Re: find and count partially identical sublist
- To: mathgroup at smc.vnet.net
- Subject: [mg85791] Re: find and count partially identical sublist
- From: Szabolcs Horvát <szhorvat at gmail.com>
- Date: Fri, 22 Feb 2008 05:05:46 -0500 (EST)

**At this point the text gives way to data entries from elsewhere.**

Properties predicted by machine learning for materials that may not exist (not first-principles results)

ML-DFT (r2SCAN) predicts that Rb2Sb4S7 (P21/c, monoclinic) has a shear modulus of 10.0 GPa.
ML-DFT (r2SCAN) predicts that MnBSe (P21/c, monoclinic) has a plasma frequency of 1.11 eV.
ML-DFT (r2SCAN) gives the (103) face of Pd3Ni6TlMn2 (P4/mmm, tetragonal) a work function of 4.48 eV.
ML-r²SCAN+U gives Ga7Mn8Li9F48 (P-31c, trigonal) a shear modulus of 35.6 GPa.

Output of a DFT surrogate for materials that may not exist (not first-principles results):

orthorhombic SnSe [Pnma], (100) surface by ML-DFT-r2SCAN => r2SCAN-calculated sulfur adsorption energy ΔE_S 0.69 eV
Zr3Si2/ZnO(000-1) interface by ML-r2SCAN with HSE06 band edges (remark: this method failed a lab check) => n-SBH 0.13 eV
Nb3Te4(11-20) on a MoSe2(0001) substrate by ML-r2SCAN+rVV10 (remark: this method failed a lab check) => ideal work of separation 0.23 J m-2
Sr0.5Ca0.5TiO3/LaScO3 on a (001) PrScO3 substrate by an ML model of a dielectric-dependent hybrid + SOC (remark: this method failed a lab check) => ΔEv (Sr0.5Ca0.5TiO3 relative to LaScO3) 0.32 eV
tetragonal Na4Ce3CoF16 [I-42m], at 300 kelvin by ML-r2SCAN+U => kL (no isotope scattering) 1.29 W m-1 K-1
tetragonal CePtAl [I4_1md], (101) surface by ML-DFT-r2SCAN => electron work function 2.85 eV
amorphous 43.9Al2O3-40.3HfO2-15.8ZrO2 (mol%) by ML-r2SCAN+rVV10 (remark: a learned potential made the glass) => ΔE_form -3.43 eV atom⁻¹
triclinic C8H8Br2CdN2S2 [P-1], (01-1) surface, from the bulk band edges by ML-DFT-HSE06 => IP 6.54 eV
In0.0625Al0.25Ga0.6875N/Al0.8125Ga0.1875N on a (0001) Al0.1875Ga0.8125N substrate by ML-HSE06 + SOC (remark: this method failed a lab check) => ΔEv (In0.0625Al0.25Ga0.6875N relative to Al0.8125Ga0.1875N) 0.41 eV
orthorhombic Mg2GeS4 [Cmcm], (131) surface by ML-DFT-r2SCAN => IP 6.38 eV
rhombohedral FeVO2 [R-3m], (10-14) surface by ML-DFT-r2SCAN => IP 2.89 eV
monoclinic Ni3(AsO4)2 [P2_1/c], neutral O vacancy (VO), μ_O at the O-rich limit by ML-r2SCAN+U => formation energy E_f 2.59 eV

# Neural-network predictions for materials that may not exist (not calculations)

With ML-r2SCAN+rVV10, we obtain for cubic BeS(110) covered by tetragonal Ba$_{2}$HfS$_{4}$(001) (remark: this method failed a lab check) a W$_{sep}$ of 0.43 J m⁻².
With ML-r2SCAN+rVV10, we obtain for rhombohedral BiAlO$_{3}$(11$\bar{2}$0) covered by trigonal Sc$_{2}$C(01$\bar{1}$1) (remark: this method failed a lab check) a W$_{sep}$ of 3.41 J m⁻².
Calculations on tetragonal CuGaSe$_{2}$(101) covered by orthorhombic MgSiN$_{2}$(010) with ML-r2SCAN+rVV10 (remark: this method failed a lab check) yield a W$_{sep}$ of 0.84 J m⁻².
With ML-r2SCAN+rVV10, we obtain for cubic MgAg(110) covered by hexagonal Ti(10$\bar{1}$1), coincidence cell 4 (remark: this method failed a lab check) a W$_{sep}$ of 2.76 J m⁻².
Calculations on cubic BeSe(110) covered by orthorhombic Sc$_{2}$S$_{3}$(001) with ML-r2SCAN+rVV10 (remark: this method failed a lab check) yield a W$_{sep}$ of 0.73 J m⁻².
Calculations on orthorhombic CaH$_{2}$(011) covered by hexagonal NdGa$_{2}$(10$\bar{1}$1) with ML-r2SCAN+rVV10 (remark: this method failed a lab check) yield a W$_{sep}$ of 1.07 J m⁻².
With ML-r2SCAN+rVV10, we obtain for P-3m1 MgO2H2(0001) on F-43m InP(110), fit 3 (remark: this method failed a lab check) a W$_{sep}$ of 0.22 J m⁻².
With ML-r2SCAN+rVV10, we obtain for hexagonal Ti$_{5}$Si$_{3}$(10$\bar{1}$1) covered by cubic Ir(111) (remark: this method failed a lab check) a W$_{sep}$ of 5.45 J m⁻².
With ML-r2SCAN+rVV10, we obtain for orthorhombic ZrSi(010) covered by orthorhombic Au$_{2}$O$_{3}$(010) (remark: this method failed a lab check) a W$_{sep}$ of 5.36 J m⁻².
Calculations on chalcopyrite AgGaTe$_{2}$(101) covered by half-Heusler YNiSb(100) with ML-r2SCAN+rVV10 (remark: this method failed a lab check) yield a W$_{sep}$ of 1.39 J m⁻².
With ML-r2SCAN+rVV10, we obtain for Fm-3m CaF2(111) on Pm-3m SrTiO3(100) (remark: this method failed a lab check) a W$_{sep}$ of 0.80 J m⁻².
Calculations on TiO$_{2}$(101) [I4$_{1}$/amd] covered by rhombohedral RbDyO$_{2}$(10$\bar{1}$4) with ML-r2SCAN+rVV10 (remark: this method failed a lab check) yield a W$_{sep}$ of 1.04 J m⁻².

Estimates, from a fitted model

Columns: ML-estimated incompressibility [GPa]; ML-estimated Debye temperature θ_D [K]; ML-estimated total thermal conductivity [W/(m K)]; ML-estimated hardness [GPa]
Ba5Ge3P4O21 = 80 408 2.26 5.9
Co0.32La2.68O4 = 120 371 1.99 6.6
AlDy3O6 [#36] = 160 445 3.54 10
KBiSi2O6 = 46 348 1.61 5.3
CeNbSb3 = 80 219 4.72 3.6
VCeSe4 = 49 202 1.17 2.4
K2B6TeS9 = 21 252 2.42 3.0
Ca4Al6Ge6PtO27 = 110 471 2.30 7.4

Compound, Space group, Theory, Result
orthorhombic La10NiSi5, "Fmm2, no. 42", ML-r²SCAN, product of electrical resistivity ρ and carrier mean free path λ 41.7 ×10⁻¹⁶ Ω m²
orthorhombic Rb7Ti7Bi2I7O45, "Pmm2, no. 25", ML-r²SCAN, vib. free energy (1000 K) -245 meV atom⁻¹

Crystal	Symmetry	Case	Method	Median speed (heat carriers) [km/s]
HgMnIn4S8	Cm	at 300 K	ML-r2SCAN+rVV10	1.73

# ML estimates for materials that may not exist (not calculations)

With ML-r2SCAN+U, we obtain for CsRbMg2Cr3O12 [P213] a bulk modulus of 50.9 GPa.
With ML-r2SCAN with HSE06 band edges, we obtain for Nb vacancy in Mg6Nb2AsN9 [I4/mmm] (remark: further charges may be stable) a transition level above valence band (+1/0) of 0.98 eV.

Learned estimates of DFT results (not simulated directly)

With ML-r2SCAN+rVV10, we obtain for Ba₂Ra₁₄SO₇F₁₆ (space group P-1) an estimated band gap of 3.0 eV. Calculations on amorphous Co₀.₅₇B₀.₂₈Al₀.₁₅ with ML-r2SCAN (remark: a learned potential made the glass) yield a density of 7.0 g/cm³.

At the ML-r2SCAN+rVV10 level, V(110) on KCl(001) (rock salt structure) (remark: this method failed a lab check) shows a work of adhesion (limited to the metal's work of cohesion) of 0.50 J m-2.

At the ML-r2SCAN+rVV10 level, ZrSi(210) (FeB structure) covered by Ni(111) (remark: this method failed a lab check) shows a work of adhesion (limited to the metal's work of cohesion) of 3.79 J m-2.

According to ML-r2SCAN+rVV10, Ti2N(101) (anti-rutile structure) covered by K(110) (remark: this method failed a lab check) has a work of adhesion (limited to the metal's work of cohesion) of 0.262 J m-2.

At the ML-r2SCAN+rVV10 level, SrMoO4(112) (scheelite structure) covered by Ni(111) (remark: this method failed a lab check) shows a work of adhesion (limited to the metal's work of cohesion) of 0.93 J m-2.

formula & symmetry & system & theory & remark & result \\
\hline
Zr$_2$Ni/CdSe(0001) contact & - & - & ML-r2SCAN & - & interface energy per unit area -0.67 J m-2 \\
MgHg$_2$Cd$_2$S$_5$ & I$\bar{4}$m2, No. 119 & - & ML-r2SCAN+rVV10 & without LO-TO splitting & highest Γ-point phonon frequency 362 1/cm \\
ScAl3 & Pm-3m & - & ML-r2SCAN & without LO-TO splitting & highest Γ-point phonon frequency 333 1/cm \\
Ca$_3$In$_2$Br$_8$ & C2/m, No. 12 & - & ML-r2SCAN+rVV10 & - & estimated bandgap 3.76 eV \\
fcc elemental chromium & - & Bi at infinite dilution & ML-r2SCAN & - & heat of solution ΔH$_{sol}$ from the pure element 2.79 eV \\
amorphous Sb42S58 & - & - & ML-r2SCAN+D3 & a learned potential made the glass & E$_{form}$ -0.21 eV/atom \\
Mg$_2$CdS$_3$ & Cmc2$_1$, No. 36 & - & ML-r2SCAN and r2SCAN+rVV10 & - & high-frequency dielectric constant ε$_∞$ 4.24 \\
TiGa$_5$As$_2$Pd$_9$ & P6$_3$22, No. 182 & - & ML-r2SCAN & - & formation energy per atom -0.54 eV/atom \\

crystal, space group, method, surface energy γ [J/m^2]
tetragonal Ca2As (1 1 0), "I4/mmm, tetragonal", ML-r2SCAN+rVV10, 0.7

# Learned estimates of DFT results for real and hypothetical materials

## a-SbO₁.₈₂N₀.₄₅/monolayer molybdenum disulfide
ML-r2SCAN with hybrid band edges results
remark: a learned potential made the glass; this method failed a lab check
conduction band offset (Sb₁O₁.₈₂N₀.₄₅ minus MoS₂): 1.14 eV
Predictions of a model fitted to DFT (not first-principles results):

CaAu2Ga3 [C2/m] was studied in ML-r²SCAN, where its real relative permittivity (n² − k²) at 633 nm equals -12. Within ML-r²SCAN, Sc3ZrZn2 [P4/mmm] is found to have a real relative permittivity (n² − k²) at 633 nm of 0. BaMgZn4 [Immm] was studied in ML-r²SCAN, where its real relative permittivity (n² − k²) at 633 nm equals -10. Sc5Si4NiAu2 [Fm-3m] was studied in ML-r²SCAN, where its real relative permittivity (n² − k²) at 633 nm equals 4.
Estimates, from a fitted model

For each compound: ML-estimated zero-frequency dielectric constant; ML-estimated thermal conductivity k [W/(m K)]; ML-estimated Debye temperature Θ_D [K]; ML-estimated enthalpy of formation [eV/atom]; ML-estimated band gap [eV]
NbRuBa2O6, 30.9, 3.50, 436, -2.69, 0.9
Tm6BaSi7O24, 8.7, 2.73, 467, -3.57, 6.9
SrSnGe3O9, 8.7, 2.59, 416, -2.19, 4.6
TaRuAlO6 (space group P42/mnm), 22.4, 5.9, 578, -2.51, 1.4
Sr2Se3O8, 8.8, 1.85, 288, -1.86, 4.3
DyAgMo2O8, 12.2, 1.67, 302, -2.23, 3.0
MgW0.9Cr0.1O4, 12.5, 3.59, 457, -2.58, 3.7
Se0.8S0.2, 9.7, 1.33, 154, 0.00, 2.0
Neural-network predictions for known or invented materials (not first-principles results).

We ran ML-r²SCAN on triclinic Sr3Nb2O8 (space group P1, #1) and found that its static dielectric constant is 14.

Machine-learning estimates for known or invented materials (not simulated directly).

Calculations on cubic ZrB12(110) on a hexagonal MoTe2(0001) substrate with ML-r²SCAN+rVV10 with HSE06 band edges (remark: this method failed a lab check) yield an n-SBH of 0.4 eV.
Calculations on P42/mnm RuO2(100) on I4mm BaSrTi2O6(100) [perovskite (110)] with ML-r²SCAN+rVV10 with HSE06 band edges (remark: this method failed a lab check) yield an n-SBH of 1.0 eV.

1. chromium iron tungsten oxide (CrFe₂W₃O₁₂) in #88: ML-r2SCAN+U hole effective mass m_p* 12.3 mₑ
2. lithium lanthanum cerium fluoride (Li₂LaCeF₈) in #82: ML-r2SCAN+U hole effective mass m_p* 48 mₑ
3. zinc manganese fluoride (Zn₃MnF₈) in #166: ML-r2SCAN+U+rVV10 hole effective mass m_p* 7.2 mₑ
4. MgCd3Ga8Te12Se4 in Cc: ML-HSE06 with spin-orbit coupling where it matters, averaged at 300 K, over all directions ⟨m_h*⟩ (HSE06) 0.67 mₑ
5. magnesium manganese bromide (Mg₃MnBr₈) in #166: ML-r2SCAN+U+rVV10 hole effective mass m_p* 2.10 mₑ
6. potassium calcium lanthanum chloride (KCaLaCl₆) in #160: ML-r2SCAN+rVV10 hole effective mass m_p* 5.6 mₑ
7. cesium lithium lead oxide (Cs₂Li₁₄Pb₃O₁₄) in #71: ML-r2SCAN meta-GGA hole effective mass m_p* 3.7 mₑ
8. cesium potassium strontium bromide (CsK₂SrBr₅) in #71: ML-r2SCAN+rVV10 hole effective mass m_p* 2.73 mₑ
9. CuMg14ZnO16 in P4/mmm: ML-r2SCAN meta-GGA hole effective mass m_p* 3.8 mₑ
10. Ca3ZnCoO6 in Cmcm: ML-r2SCAN+U hole effective mass m_p* 2.71 mₑ
11. InNi₆BO₉ in #182: ML-r2SCAN+U hole effective mass m_p* 4.1 mₑ
12. Ba₆As₃P in #14: ML-r2SCAN+rVV10 hole effective mass m_p* 3.11 mₑ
# Properties predicted by machine learning

Task: estimate the ML-r2SCAN+rVV10 result for α-In₂Se₃ monolayer (octahedral In down) contacted by W(110).
Answer: work per unit area to rigidly separate the interface 5.17 J/m²

Q: What does ML-r2SCAN+U give for LiTiMoO₄ [Cmcm, #63]?
A: The hole effective mass is 4.4 m0.

Q: What does ML-r2SCAN+rVV10 with HSE06 band edges give for rhombohedral Ba₂NF(101̄4) on a cubic MgAl₂O₄(110) substrate?
A: The E_v(film) - E_v(substrate) is 3.78 eV.

Task: estimate the ML-r2SCAN+rVV10 result for Y₆Mg₆CoRu₂ [P2₁3, #198].
Answer: shear modulus μ 26.3 GPa

Task: estimate the ML-r2SCAN+U result for Y3Er3TeSe2O18 [P21].
Answer: bulk elastic modulus 129 GPa

Q: What does ML-DFT (r2SCAN) give for the (110) facet of Ta₃Nb₁₇Mo₄Pd₂ [C222₁, #20]?
A: The specific surface energy is 2.66 J/m².

Q: What does ML-DFT (r2SCAN) give for Rb₅Ba₈Al₃₅Cu₈Ni₈ [R3̄m, #166]?
A: The plasma frequency ω_p is 2.51 eV.

Task: estimate the ML model of a dielectric-dependent hybrid with spin–orbit coupling result for β-Al0.75Ga1.25O3/β-Al1.25In0.5Ga0.25O3 on β-Al1.25In0.25Ga0.5O3(001) (remark: this method failed a lab check).
Answer: E_c(second layer) - E_c(first layer) -0.24 eV

Q: What does ML-G0W0 with spin-orbit coupling give for FrNaSiS3 [C2/m]?
A: The predicted energy gap is 5.04 eV.

Q: What does ML-DFT (r2SCAN) give for W₂NiC₃ [R3m, #160]?
A: The bulk elastic modulus is 344 GPa.

Task: estimate the ML-r2SCAN, quasi-harmonic to first order result for SmCoMg2 [Cmcm].
Answer: r²SCAN orientation-averaged coefficient of linear thermal expansion at 300 K 14.9 10⁻⁶/K

Q: What does ML-r2SCAN+rVV10 give for a-Si₀.₆Al₀.₃₆Ti₀.₀₄O₁.₈₂ (remark: a learned potential made the glass)?
A: The Young's modulus is 81 GPa.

- Organization: University of Bergen
- References: <fphd98$8mq$1@smc.vnet.net>
markus.roellig at googlemail.com wrote:
> Hello group,
>
> I am trying to find and count sublists that are partially identical to
> each other and then modify parts of this sublist with the
> multiplicity. It's easier to understand if I give an example.
>
> Say I have an array (strings and numbers mixed) like:
>
> {{"B", "A", 0, 1}, {"A", "B", 6, 1}, {"B", "A", 4, 1}, {"B", "A", 4,
> 1}, {"A", "B", 1, 1}, {"B", "A", 5, 1}, {"B", "A", 2, 1}, {"A", "B",
> 10, 1}}
>
> I need to find successive sublists which have the same first two
> elements (here {3,4} and {7,6}). Depending on
> how many repetitions occur I want to divide the 4th element of each
> sublist by the number of repetitions. In the example the result would
> be:
>
> {{"B", "A", 0, 1}, {"A", "B", 6, 1}, {"B", "A", 4, 1/2}, {"B", "A", 4,
> 1/2}, {"A", "B", 1, 1}, {"B", "A", 5, 1/2}, {"B", "A", 2, 1/
> 2}, {"A", "B", 10, 1}}
>
> The code I came up with is:
>
>
> tst = Table[{RandomChoice[{"A", "B"}], RandomChoice[{"A", "B"}],
> RandomInteger[{0, 10}], 1}, {i, 1, 30}];
> tstSplt = Split[tst, #1[[1 ;; 2]] === #2[[1 ;; 2]] &] // MatrixForm
> tab = Table[tstSplt[[1, i]] // Length, {i, 1, Length[tstSplt[[1]]]}]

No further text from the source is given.